AgentCore Runtime is AWS Bedrock's production hosting layer for agents. It's been my main deployment target for the past year. This is what's worked and what's tripped me up.

Session isolation

Every conversation runs in its own session with its own memory. You don't have to engineer this. It just works, which means it's easy to take for granted until you see what happens when it's not there.

The thing to know: session ID has to flow from your front end through API Gateway to AgentCore. If you reuse session IDs accidentally, you reuse memory. We caught one bug where a service account was reusing a session ID across all its calls. The agent slowly accumulated context from unrelated requests until responses degraded.

Episodic memory

AgentCore Memory stores conversation turns and retrieves relevant ones for context. You configure how much history, how it's retrieved, and what gets summarized versus kept verbatim.
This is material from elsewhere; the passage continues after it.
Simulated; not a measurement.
{"material": "amorphous Ga₀.₆Zr₀.₄O₁.₇ on 4H-SiC", "family": "amorphous insulators on GaN and silicon carbide", "design": {"channel": "4H-SiC", "host": "Ga", "guest": "Zr", "share": 0.4, "nitrogen": 0}, "what": "one periodic stack of amorphous Ga₀.₆Zr₀.₄O₁.₇ and 4H-SiC(0001), with two interfaces", "formula": "Ga24Zr16C120H24O80Si120", "method": "Quenched from the melt with the learned potential PET-MAD, and partly relaxed in r²SCAN with the channel's inner planes held. The barriers use this stack's line-up, HSE06 edges for the channel, and dielectric-dependent PBE0 edges for the vibrating glass. The channel is two mirrored halves, whose backs are capped with hydrogen and face each other across a gap.", "check_against_measurements": {"summary": "Barriers for holes were compared with 18 photoemission values from three groups, mostly of simple oxides on GaN. A change of insulator within one group's values was 0.63 eV off, against 1.03 eV for predicting no change, but among the metal oxides alone it was hardly better than predicting no change. Barriers for electrons failed the same check (1.6 eV off, no better than no change), and oxynitrides, the interface's own dipole and the other properties are unchecked.", "properties": {"barrier for holes": {"bar": "missed, with an error in a change of 0.63 eV, where 0.5 was allowed and predicting no change gives 1.03", "least_change_taken_as_resolved": "0.65 eV"}}, "failed": {"barrier for electrons": "an error in a change of 1.63 eV, against a bar of 0.50 and 1.60 for predicting no change"}}, "known_limit": "Against 12 measured cases on GaN and SiC, ten of this method's conduction edges were within about 0.8 eV, as often high as low. MgO's was about 3 eV too low, and that of an oxide of Al and Ti 1.5 eV too high. So a change in the barrier for electrons between insulators was no better than predicting none.", "caveats": ["By our own rule, a cell is partly crystallised if its cations' strongest Bragg peak is over half a perfect crystal's. Glassy ones have 0.15 to 0.4 of it, and some lie between.", "The hybrid's gaps of these glasses can miss those of real films by about 2 eV either way. Silica's is 9.9 eV against a measured 8.9 (Afanas'ev and Stesmans, 2000), and MgO's barriers on GaN are 2.3 eV for holes and 0.1 for electrons, against a measured 1.2 and 2.8 (Supardan and colleagues, 2019)."], "quench_ps": 14.1, "partly_crystallised": false, "strongest_bragg_peak_of_the_cations": 0.297, "barriers_ev": {"electrons": -0.241, "holes": 2.392}, "r2scan_gap_at_one_k_point_ev": 2.423, "largest_force_left_ev_angstrom": 0.055, "structure_from_learned_potential": {"lattice_angstrom": [[9.228, 5.328, 0.0], [-9.228, 5.328, 0.0], [0.0, 0.0, 45.673]], "sites_fractional": [["Si", 0.9995, 0.5064, 0.6001], ["Si", 0.1681, 0.8375, 0.6005], ["Si", 0.0007, 0.0035, 0.5999], ["Si", 0.1675, 0.3381, 0.601], ["Si", 0.3323, 0.6703, 0.5999], ["Si", 0.3349, 0.1731, 0.5986], ["Si", 0.5013, 0.508, 0.6], ["Si", 0.6668, 0.8385, 0.6003], ["Si", 0.5028, 0.0108, 0.6019], ["Si", 0.6691, 0.34, 0.6], ["Si", 0.8328, 0.6711, 0.5996], ["Si", 0.8387, 0.1737, 0.6016], ["C", 0.1664, 0.6701, 0.5862], ["C", 0.3342, 0.0047, 0.5864], ["C", 0.1661, 0.1709, 0.5866], ["C", 0.3328, 0.5036, 0.5863], ["C", 0.4995,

The trap: storing too much. Memory you can't trust is worse than no memory. We summarize aggressively after 10 turns and prune session memory after 24 hours of inactivity.

OAuth identity

AgentCore Identity lets agents act on behalf of users via OAuth. The user grants the agent permission, the agent calls AWS services as the user, and IAM enforces the user's actual permissions.

This sounds boring. It's transformative for enterprise deployment. The agent can't escalate privileges, audit logs are honest, and security teams stop blocking your launches.

Observability dashboards

We pipe AgentCore traces through OpenTelemetry to CloudWatch and Grafana. The dashboards we check daily:

Token usage per agent per session (cost surface)
Latency at P50/P95/P99 (UX surface)
Goal success rate (quality surface)
Tool call failures (integration surface)

Goal success rate is the one that matters most. The other three are leading indicators for the user experience that the success rate reflects directly.

Operational gotchas

Cold starts on AgentCore can be slow. Warm pools help but don't eliminate the issue. For low-traffic agents, provisioned concurrency is worth the cost.

Bedrock model quotas are regional. We had one launch where us-east-1 capacity exhausted and we hadn't pre-provisioned us-west-2. Plan for failover before you need it.